What the exercise asks ▸
From the thread on networking issues with Spark on EC2, list each different component name that comes directly after "INFO" or "ERROR" in the log lines, giving each name once.

Text ▸
◆ ◆ ◆ ◆ ◆

Networking issues with Spark on EC2

2015-09-24 Thread SURAJ SHETH
Hi,

I am using Spark 1.2 and facing network related issues while performing
simple computations.

This is a custom cluster set up using ec2 machines and spark prebuilt
binary from apache site. The problem is only when we have workers on other
machines(networking involved). Having a single node for the master and the
slave works correctly.

The error log from slave node is attached below. It is reading textFile
from local FS(copied each node) and counting it. The first 30 tasks get
completed within 5 seconds. Then, it takes several minutes to complete
another 10 tasks and eventually dies.

Sometimes, one of the workers completes all the tasks assigned to it.
Different workers have different behavior at different
times(non-deterministic).

Is it related to something specific to EC2?



15/09/24 13:04:40 INFO Executor: Running task 117.0 in stage 0.0 (TID 117)

15/09/24 13:04:41 INFO TorrentBroadcast: Started reading broadcast variable
1

15/09/24 13:04:41 INFO SendingConnection: Initiating connection to
[master_ip:56305]

15/09/24 13:04:41 INFO SendingConnection: Connected to
[master_ip/master_ip_address:56305], 1 messages pending

15/09/24 13:05:41 INFO TorrentBroadcast: Started reading broadcast variable
1

15/09/24 13:05:41 ERROR Executor: Exception in task 77.0 in stage 0.0 (TID
77)

java.io.IOException: sendMessageReliably failed because ack was not
received within 60 sec

at
org.apache.spark.network.nio.ConnectionManager$$anon$13$$anonfun$run$19.apply(ConnectionManager.scala:918)

at
org.apache.spark.network.nio.ConnectionManager$$anon$13$$anonfun$run$19.apply(ConnectionManager.scala:917)

at scala.Option.foreach(Option.scala:236)

at
org.apache.spark.network.nio.ConnectionManager$$anon$13.run(ConnectionManager.scala:917)

at
io.netty.util.HashedWheelTimer$HashedWheelTimeout.expire(HashedWheelTimer.java:581)

at
io.netty.util.HashedWheelTimer$HashedWheelBucket.expireTimeouts(HashedWheelTimer.java:656)

at
io.netty.util.HashedWheelTimer$Worker.run(HashedWheelTimer.java:367)

at java.lang.Thread.run(Thread.java:745)

15/09/24 13:05:41 INFO CoarseGrainedExecutorBackend: Got assigned task 122

15/09/24 13:05:41 INFO Executor: Running task 3.1 in stage 0.0 (TID 122)

15/09/24 13:06:41 ERROR Executor: Exception in task 113.0 in stage 0.0 (TID
113)

java.io.IOException: sendMessageReliably failed because ack was not
received within 60 sec

at
org.apache.spark.network.nio.ConnectionManager$$anon$13$$anonfun$run$19.apply(ConnectionManager.scala:918)

◆ ◆ ◆ ◆ ◆

Dataset entries ▸
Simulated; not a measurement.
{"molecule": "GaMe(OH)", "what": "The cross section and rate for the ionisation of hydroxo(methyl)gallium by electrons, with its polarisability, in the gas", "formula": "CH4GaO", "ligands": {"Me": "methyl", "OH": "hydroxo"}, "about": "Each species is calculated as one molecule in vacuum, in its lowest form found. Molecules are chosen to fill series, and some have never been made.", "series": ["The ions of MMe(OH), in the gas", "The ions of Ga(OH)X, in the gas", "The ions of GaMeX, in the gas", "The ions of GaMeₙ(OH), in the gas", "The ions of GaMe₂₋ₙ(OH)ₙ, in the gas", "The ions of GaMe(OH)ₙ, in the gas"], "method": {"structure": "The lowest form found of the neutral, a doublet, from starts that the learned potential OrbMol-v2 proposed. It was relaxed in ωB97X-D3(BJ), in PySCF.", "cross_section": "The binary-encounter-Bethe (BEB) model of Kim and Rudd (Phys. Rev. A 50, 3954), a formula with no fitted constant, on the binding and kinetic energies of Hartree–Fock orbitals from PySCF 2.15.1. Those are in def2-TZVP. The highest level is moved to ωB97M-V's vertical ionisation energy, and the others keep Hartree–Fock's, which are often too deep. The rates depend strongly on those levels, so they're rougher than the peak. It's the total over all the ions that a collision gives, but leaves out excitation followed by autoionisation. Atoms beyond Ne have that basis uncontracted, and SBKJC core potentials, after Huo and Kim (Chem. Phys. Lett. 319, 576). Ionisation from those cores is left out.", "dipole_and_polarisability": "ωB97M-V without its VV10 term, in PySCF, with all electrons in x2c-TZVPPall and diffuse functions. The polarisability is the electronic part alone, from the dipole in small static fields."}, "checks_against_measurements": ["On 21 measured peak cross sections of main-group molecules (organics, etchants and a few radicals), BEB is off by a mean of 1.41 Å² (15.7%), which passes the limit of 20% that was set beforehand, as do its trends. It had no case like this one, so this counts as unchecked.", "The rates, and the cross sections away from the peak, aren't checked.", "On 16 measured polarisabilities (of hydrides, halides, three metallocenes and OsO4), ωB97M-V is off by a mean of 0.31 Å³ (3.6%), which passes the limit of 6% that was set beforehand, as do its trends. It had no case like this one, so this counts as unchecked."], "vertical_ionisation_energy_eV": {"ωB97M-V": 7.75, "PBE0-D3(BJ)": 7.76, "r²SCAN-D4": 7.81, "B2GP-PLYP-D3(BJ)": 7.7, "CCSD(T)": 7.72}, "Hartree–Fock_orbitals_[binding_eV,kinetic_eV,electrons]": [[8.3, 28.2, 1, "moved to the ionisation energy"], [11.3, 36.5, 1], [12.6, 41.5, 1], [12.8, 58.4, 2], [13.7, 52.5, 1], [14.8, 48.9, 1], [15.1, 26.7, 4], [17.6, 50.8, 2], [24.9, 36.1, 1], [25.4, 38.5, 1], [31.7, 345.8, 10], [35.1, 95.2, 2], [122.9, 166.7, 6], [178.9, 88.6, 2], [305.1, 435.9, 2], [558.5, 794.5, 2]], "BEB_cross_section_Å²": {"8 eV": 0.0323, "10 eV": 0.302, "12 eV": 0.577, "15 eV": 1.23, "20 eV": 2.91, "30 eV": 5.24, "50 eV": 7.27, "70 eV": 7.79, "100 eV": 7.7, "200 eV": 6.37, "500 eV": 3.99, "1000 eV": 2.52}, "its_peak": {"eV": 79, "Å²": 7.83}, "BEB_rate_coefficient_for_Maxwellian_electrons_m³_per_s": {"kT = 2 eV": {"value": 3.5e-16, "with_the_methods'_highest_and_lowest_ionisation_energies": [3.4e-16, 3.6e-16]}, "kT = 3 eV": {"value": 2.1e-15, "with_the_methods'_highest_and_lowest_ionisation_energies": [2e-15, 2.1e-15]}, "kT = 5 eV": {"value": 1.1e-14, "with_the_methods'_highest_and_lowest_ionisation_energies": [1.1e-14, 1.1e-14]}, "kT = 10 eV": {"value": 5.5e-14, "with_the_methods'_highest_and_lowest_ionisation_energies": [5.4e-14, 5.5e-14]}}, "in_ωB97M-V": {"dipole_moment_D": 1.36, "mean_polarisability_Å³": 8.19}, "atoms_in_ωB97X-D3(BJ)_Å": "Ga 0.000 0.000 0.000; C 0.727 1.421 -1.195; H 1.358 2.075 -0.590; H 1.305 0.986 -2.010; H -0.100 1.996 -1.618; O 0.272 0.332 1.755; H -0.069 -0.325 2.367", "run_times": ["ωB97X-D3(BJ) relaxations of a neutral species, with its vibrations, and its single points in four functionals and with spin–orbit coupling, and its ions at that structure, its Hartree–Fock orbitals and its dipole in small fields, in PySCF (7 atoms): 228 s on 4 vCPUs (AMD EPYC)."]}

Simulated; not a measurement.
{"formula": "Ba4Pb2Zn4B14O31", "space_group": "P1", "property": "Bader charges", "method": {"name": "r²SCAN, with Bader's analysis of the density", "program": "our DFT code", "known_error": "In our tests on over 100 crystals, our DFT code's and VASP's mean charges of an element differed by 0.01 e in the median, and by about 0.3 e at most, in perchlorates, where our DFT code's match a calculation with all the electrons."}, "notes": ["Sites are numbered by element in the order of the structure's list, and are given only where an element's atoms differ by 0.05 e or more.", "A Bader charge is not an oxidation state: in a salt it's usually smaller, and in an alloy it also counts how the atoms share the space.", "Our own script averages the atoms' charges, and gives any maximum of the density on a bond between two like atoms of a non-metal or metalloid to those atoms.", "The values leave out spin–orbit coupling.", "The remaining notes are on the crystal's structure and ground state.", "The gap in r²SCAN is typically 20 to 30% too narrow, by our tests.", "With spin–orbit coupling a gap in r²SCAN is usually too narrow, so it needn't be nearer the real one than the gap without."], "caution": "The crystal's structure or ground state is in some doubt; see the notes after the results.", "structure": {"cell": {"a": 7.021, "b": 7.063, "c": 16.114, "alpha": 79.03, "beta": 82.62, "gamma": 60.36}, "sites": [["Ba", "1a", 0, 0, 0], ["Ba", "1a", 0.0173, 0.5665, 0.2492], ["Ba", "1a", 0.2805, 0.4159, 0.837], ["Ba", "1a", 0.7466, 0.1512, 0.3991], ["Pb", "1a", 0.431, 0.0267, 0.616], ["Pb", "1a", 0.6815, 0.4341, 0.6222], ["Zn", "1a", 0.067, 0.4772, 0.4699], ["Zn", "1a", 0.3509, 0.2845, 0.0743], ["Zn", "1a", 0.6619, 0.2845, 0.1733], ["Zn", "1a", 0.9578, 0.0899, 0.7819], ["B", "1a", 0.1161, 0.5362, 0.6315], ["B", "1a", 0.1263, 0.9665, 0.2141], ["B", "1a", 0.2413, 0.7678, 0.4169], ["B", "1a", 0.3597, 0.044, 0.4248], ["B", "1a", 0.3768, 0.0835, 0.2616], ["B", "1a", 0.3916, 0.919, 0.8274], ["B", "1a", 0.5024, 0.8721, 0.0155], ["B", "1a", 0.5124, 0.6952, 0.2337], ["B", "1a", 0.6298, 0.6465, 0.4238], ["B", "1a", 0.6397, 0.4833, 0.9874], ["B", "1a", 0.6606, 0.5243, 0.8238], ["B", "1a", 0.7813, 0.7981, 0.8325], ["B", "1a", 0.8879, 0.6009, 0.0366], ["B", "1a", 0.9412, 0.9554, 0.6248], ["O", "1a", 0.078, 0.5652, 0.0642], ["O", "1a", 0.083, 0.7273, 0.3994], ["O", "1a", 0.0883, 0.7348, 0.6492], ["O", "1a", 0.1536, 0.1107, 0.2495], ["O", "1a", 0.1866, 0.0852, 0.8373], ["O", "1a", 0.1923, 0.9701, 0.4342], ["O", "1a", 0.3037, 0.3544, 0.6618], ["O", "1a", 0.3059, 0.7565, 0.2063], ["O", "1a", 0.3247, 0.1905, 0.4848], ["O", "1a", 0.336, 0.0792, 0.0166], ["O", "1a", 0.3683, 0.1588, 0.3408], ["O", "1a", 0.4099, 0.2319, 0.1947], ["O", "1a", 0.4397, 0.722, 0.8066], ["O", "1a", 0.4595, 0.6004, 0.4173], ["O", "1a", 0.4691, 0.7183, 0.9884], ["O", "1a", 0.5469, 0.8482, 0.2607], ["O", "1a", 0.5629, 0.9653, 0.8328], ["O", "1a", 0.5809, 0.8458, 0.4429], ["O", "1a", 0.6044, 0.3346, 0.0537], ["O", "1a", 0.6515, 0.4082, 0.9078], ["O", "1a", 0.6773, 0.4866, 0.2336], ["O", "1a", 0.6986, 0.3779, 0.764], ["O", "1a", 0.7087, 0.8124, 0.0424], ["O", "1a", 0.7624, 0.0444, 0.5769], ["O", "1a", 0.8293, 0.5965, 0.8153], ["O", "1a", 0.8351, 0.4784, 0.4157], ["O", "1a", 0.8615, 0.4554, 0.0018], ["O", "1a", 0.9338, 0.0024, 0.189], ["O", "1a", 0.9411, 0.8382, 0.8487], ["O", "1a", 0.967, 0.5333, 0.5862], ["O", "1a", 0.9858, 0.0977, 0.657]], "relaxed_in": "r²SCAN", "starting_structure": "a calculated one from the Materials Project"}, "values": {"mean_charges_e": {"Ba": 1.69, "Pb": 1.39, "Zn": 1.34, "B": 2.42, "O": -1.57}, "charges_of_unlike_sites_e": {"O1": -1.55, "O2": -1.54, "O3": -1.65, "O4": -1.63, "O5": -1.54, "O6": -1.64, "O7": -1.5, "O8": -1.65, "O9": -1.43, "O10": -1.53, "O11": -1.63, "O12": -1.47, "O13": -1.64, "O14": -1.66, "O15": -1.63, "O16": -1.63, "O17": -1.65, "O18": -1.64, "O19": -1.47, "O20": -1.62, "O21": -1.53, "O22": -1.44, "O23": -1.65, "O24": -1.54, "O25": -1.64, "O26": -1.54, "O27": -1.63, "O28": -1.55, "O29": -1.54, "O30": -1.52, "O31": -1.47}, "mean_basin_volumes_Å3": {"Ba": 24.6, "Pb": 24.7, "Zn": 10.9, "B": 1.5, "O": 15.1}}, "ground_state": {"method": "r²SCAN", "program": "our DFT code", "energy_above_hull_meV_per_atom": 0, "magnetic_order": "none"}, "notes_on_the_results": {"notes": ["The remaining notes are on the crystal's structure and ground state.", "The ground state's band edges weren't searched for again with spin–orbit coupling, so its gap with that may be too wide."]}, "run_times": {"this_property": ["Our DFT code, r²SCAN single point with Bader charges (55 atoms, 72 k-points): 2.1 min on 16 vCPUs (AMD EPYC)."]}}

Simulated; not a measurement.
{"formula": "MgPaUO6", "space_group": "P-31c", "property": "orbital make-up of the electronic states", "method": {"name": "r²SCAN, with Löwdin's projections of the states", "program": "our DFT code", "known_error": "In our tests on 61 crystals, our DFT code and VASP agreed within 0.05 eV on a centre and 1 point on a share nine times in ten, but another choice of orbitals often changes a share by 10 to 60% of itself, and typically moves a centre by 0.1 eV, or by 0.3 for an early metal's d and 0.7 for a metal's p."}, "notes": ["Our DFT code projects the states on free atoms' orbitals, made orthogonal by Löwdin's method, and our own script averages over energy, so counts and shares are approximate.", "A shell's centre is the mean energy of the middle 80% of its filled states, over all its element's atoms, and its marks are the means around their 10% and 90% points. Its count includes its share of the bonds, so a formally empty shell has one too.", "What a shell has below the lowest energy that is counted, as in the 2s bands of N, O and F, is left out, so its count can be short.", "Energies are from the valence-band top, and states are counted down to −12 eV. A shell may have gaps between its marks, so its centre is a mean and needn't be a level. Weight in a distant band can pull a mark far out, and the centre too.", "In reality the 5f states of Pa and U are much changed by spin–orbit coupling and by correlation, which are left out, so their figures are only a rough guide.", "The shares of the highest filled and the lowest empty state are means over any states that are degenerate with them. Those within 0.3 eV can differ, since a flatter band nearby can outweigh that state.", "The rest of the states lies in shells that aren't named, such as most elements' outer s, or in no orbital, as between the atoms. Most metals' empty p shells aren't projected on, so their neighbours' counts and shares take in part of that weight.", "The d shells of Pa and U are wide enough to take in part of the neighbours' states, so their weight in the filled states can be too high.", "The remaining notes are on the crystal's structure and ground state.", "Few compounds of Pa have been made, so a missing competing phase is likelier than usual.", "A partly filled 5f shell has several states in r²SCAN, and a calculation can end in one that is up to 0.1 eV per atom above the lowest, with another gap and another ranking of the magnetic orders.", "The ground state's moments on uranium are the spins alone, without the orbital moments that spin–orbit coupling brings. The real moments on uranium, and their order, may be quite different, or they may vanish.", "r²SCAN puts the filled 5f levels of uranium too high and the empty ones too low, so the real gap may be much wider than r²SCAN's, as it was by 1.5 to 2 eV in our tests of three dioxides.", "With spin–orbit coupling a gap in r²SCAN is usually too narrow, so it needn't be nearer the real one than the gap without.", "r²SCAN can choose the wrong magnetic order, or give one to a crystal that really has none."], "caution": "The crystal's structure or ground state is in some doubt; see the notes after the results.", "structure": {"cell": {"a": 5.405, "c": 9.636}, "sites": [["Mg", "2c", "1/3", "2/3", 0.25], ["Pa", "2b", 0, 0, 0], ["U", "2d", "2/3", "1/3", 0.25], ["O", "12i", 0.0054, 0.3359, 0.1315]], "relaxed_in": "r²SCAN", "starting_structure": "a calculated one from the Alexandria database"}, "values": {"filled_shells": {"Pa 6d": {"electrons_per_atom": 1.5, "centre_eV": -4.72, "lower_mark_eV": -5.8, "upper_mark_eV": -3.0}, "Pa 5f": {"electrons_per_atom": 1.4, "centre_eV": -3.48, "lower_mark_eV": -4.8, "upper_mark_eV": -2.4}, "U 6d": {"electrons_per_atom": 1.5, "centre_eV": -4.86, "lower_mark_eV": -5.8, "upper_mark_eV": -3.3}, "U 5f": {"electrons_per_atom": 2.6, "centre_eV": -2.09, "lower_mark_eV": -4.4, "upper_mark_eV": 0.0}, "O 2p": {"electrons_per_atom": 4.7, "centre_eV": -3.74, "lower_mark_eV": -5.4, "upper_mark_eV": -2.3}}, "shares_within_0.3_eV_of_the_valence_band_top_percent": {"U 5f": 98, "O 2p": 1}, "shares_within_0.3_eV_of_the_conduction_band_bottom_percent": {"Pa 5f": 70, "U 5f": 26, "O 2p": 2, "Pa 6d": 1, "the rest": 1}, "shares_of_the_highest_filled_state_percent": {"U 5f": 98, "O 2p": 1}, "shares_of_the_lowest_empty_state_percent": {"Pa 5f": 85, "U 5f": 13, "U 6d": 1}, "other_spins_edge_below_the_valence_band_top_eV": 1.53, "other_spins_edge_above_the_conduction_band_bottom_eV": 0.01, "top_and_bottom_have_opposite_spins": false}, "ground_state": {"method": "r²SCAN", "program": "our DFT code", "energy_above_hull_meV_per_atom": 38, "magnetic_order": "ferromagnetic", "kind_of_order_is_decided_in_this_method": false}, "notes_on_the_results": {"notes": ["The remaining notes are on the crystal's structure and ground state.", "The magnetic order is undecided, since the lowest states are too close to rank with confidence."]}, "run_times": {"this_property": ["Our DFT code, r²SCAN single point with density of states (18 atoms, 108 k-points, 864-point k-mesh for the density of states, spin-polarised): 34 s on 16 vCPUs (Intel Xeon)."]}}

◆ ◆ ◆ ◆ ◆

Output of the task ▸
- Executor
- TorrentBroadcast
- SendingConnection
- CoarseGrainedExecutorBackend